Never deleting a file is probably the easiest solution to this the problem but the cloud storage bill would quickly grow out of control. Delaying file deletion is probably a better compromise but deciding which event, interval, or policy to use to trigger “actually deleting data” to free up storage space is crucial.
Luckily most people realize when they have made a finger check fairly quickly (although may be reluctant to admit it). So waiting a week, month, or quarter before actually deleting file data would work to solve with this problem. Mainframers may recall generation datasets (files) where one specified the number of generations (versions) of a file and when this limit was exceeded, the oldest version would be deleted. Also, using some space threshold trigger to delete old file versions may work, e.g., whenever the cloud gets to be 60% of capacity it starts deleting old file versions. Any or all of these could be applied to different classes of data by management policy.

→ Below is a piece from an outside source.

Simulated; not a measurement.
{"formula": "V12Zn3Al", "space_group": "Pmmm", "property": "a calculation that gave no result", "of": {"calculation": "magnetocrystalline anisotropy", "settings": {"functional": "r2SCAN", "self-consistent": false}}, "method": {"name": "magnetocrystalline anisotropy, for the crystal as relaxed in r²SCAN", "program": "dft"}, "notes": ["The remaining notes are on the crystal's structure and ground state.", "r²SCAN can give a metal moments that are too large, or that the real one lacks, and can choose the wrong order."], "caution": "The crystal's structure or ground state is in some doubt; see the notes after the results.", "structure": {"cell": {"a": 4.789, "b": 4.8, "c": 9.61}, "sites": [["V", "2m", 0, 0.2514, 0], ["V", "2n", 0, 0.2507, 0.5], ["V", "2s", 0.5, 0, 0.123], ["V", "2s", 0.5, 0, 0.3719], ["V", "4x", 0.25, 0.5, 0.2493], ["Zn", "1f", 0.5, 0.5, 0], ["Zn", "2q", 0, 0, 0.2497], ["Al", "1h", 0.5, 0.5, 0.5]], "relaxed_in": "r²SCAN", "starting_structure": "a calculated one from the Alexandria database"}, "ground_state": {"method": "r²SCAN", "program": "dft", "energy_above_hull_meV_per_atom": 42, "magnetic_order": "antiferromagnetic"}, "notes_on_the_results": {"notes": ["The anisotropy is not settled, since the spins' response to spin–orbit coupling comes out unstable. An unstable response may be the method's fault, or the calculated collinear order may be no minimum.", "The remaining notes are on the crystal's structure and ground state.", "In its magnetic order, a distortion strains the crystal by up to 0.3% and shifts atoms by up to 0.08 Å, which is averaged out in the structure that is given."]}, "run_times": {"this_calculation": ["r²SCAN single point with force-theorem magnetic anisotropy, stopped by an error, 3 runs (16 atoms, 160 k-points, spin-polarised): 3.9 to 9.3 min each on 16 vCPUs, summing to 17 min."]}}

Of course all of this is pretty much what a sophisticated backup package does today. Backup software retains old file data around for a defined timeframe, typically on some other media or storage than where the data is normally stored. Backup storage space/media can be reclaimed on a periodic basis such as reusing backup media every quarter or only retaining a quarters worth of data in a VTL. Backup software removes the management of file versioning from the storage vendor and places it in the hands of the backup vendor. In any case, many of the same policies for dealing with deleted file versions discussed above can apply.
Nonetheless, in my view cloud storage providers must do something to support restoration of deleted file data. File replication is a necessary and great solution to deal with hardware/software/system failures but user error is much more likely. Not supplying some method to restore files when mistakes happen is unthinkable.